Replace the hash in the following with the hash of the parent of the commit you want to have as your new first commit.
git filter-branch --parent-filter '
read parent
if [ "$parent" = "-p 5bdd44e5919cb0a95a9924817529cd7c980f88b5" ]
then
echo
else
echo "$parent"
fi'
This rewrites the parents of each commit; for most commits, it leaves them the same, but the one with the parent matching the given hash, it replaces with an empty parent, meaning it will now become a commit with no parent. This will detach all of your old history.
Note that if what you want to be your first commit is a merge commit, you’ll need to match against something like -p parent1 -p parent2 -p parent3
for each of the parents of the merge commit, in the correct order.
If you want to apply this to all branches and tags instead of just the current branch, pass in --all
at the end of the command (after the script).
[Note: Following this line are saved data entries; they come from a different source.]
Calculated properties

Task: estimate the r2SCAN linear response, Monte Carlo result for quadruple perovskite Fe₄Cu₃TmO₁₂.
Answer: Néel temperature from linear-response theory 617 K

Task: estimate the DFT (r2SCAN) result for BaCa2F6 (C2/c).
Answer: mean atomic volume 15 A^3/atom

Task: estimate the hybrid DFT (HSE06) result for LiBiS$_2$ (No. 166).
Answer: theoretical E$_g$ (direct) 2.02 eV

Task: estimate the DFT (PBE) result for SrLa$_4$As$_2$Te (No. 140).
Answer: magnetic moment 0.2 μ_B/atom

Task: estimate the r2SCANh result for K3Rh (Fm-3m).
Answer: theoretical E$_{gap}$ 0.3 eV

Q: What does DFT (PBE) give for SrCaRh (No. 62)?
A: The magnetic moment is 0.0 μ_B/atom.

Task: estimate the DFT (r2SCAN) result for SnOsSe (No. 31) (ISPIN = 1).
Answer: volumetric mass density 10.90 g cm⁻³ and cohesive energy E$_c$ 4.73 eV/atom

Q: What does r2SCAN+rVV10 give for Na$_2$ZnCl$_4$ (No. 82)?
A: The heat of formation is -1.8 eV/atom.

We ran r2SCAN+rVV10 on anorpiment (As2S3) [P-1] (300 K) and found that its median mean free path of heat carriers is 15 nm, its median phonon group velocity (heat-carrying modes) is 1.7 km/s and its median heat-carrier lifetime is 8.2 ps.
We ran DFT (r2SCAN) on BaHfSi3O9 [P-6c2] (at 300 K) and found that its median mean free path of heat carriers is 41 nm, its median phonon group velocity (heat-carrying modes) is 2.9 km/s and its median heat-carrier lifetime is 11 ps.
We ran r2SCAN+rVV10 on LaSrAsTe [R3m] (600 K) and found that its median mean free path of heat carriers is 16 nm, its median phonon group velocity (heat-carrying modes) is 1.8 km/s and its median heat-carrier lifetime is 8.0 ps.
We ran DFT (r2SCAN) on Cr2VS4 [Cm] (at 300 K) and found that its median mean free path of heat carriers is 56 nm, its median phonon group velocity (heat-carrying modes) is 3.4 km/s and its median heat-carrier lifetime is 15 ps.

Ta3Nb4Co6 intermetallic in R-3m, (10-11) slab, t_film = 8.4 Å
functional: PBEsol
density of electronic states g(E) within roughly 0.2 eV on either side of the Fermi level: 1.313 states/eV per atom

FeCo6Ni2 in Immm, (110) surface, 9.3 Å film
functional: LDA
density of electronic states g(E) within roughly 0.2 eV on either side of the Fermi level: 1.273 states/eV per atom
max. atomic spin moment ms: 2.735 μB

V3Cu intermetallic in Cmmm, (010) slab, t_film = 3.9 Å
functional: vdW-DF-C09
density of electronic states g(E) within roughly 0.2 eV on either side of the Fermi level: 1.245 states/eV per atom

TiAl (titanium monoaluminide) in Pmma, (010) slab, t_film = 9.7 Å
functional: PBEsol
density of electronic states g(E) within roughly 0.2 eV on either side of the Fermi level: 1.177 states/eV per atom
First-principles data

| compound | space group | case | functional | result |
|---|---|---|---|---|
| AuCu3 | P6_3/mmc | - | r2SCAN+rVV10 | density of states within about 0.4 eV of the Fermi energy 0.314 states/eV per atom |
| CdHg2Se5Zn2 (100) | Imm2 | t_film = 6.2 Å | HSE06 | conduction band minimum below the vacuum level 4.1 eV |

After you have done this, and checked that it worked properly, you can delete the original branch and run a gc
to clean out the now unreferenced commits:
git update-ref -d refs/original/refs/heads/master
Note that since git
tends to try to preserve data, in order to actually free up the space you will also have to remove the commits from your reflog, and then run the gc
to clean it up.
git reflog expire --expire-unreachable=all --all
git gc --prune=all
If you are not doing this to save space or eradicate the old commits, you can keep the old history around in a branch, such as git branch old-master refs/original/refs/heads/master
; you can even “virtually reattach” it using git replace
, at which point you would have two unconnected histories (so when you push to a remote repo, you’ll only push the truncated history) but when you look through history in your local repo you will see the full history.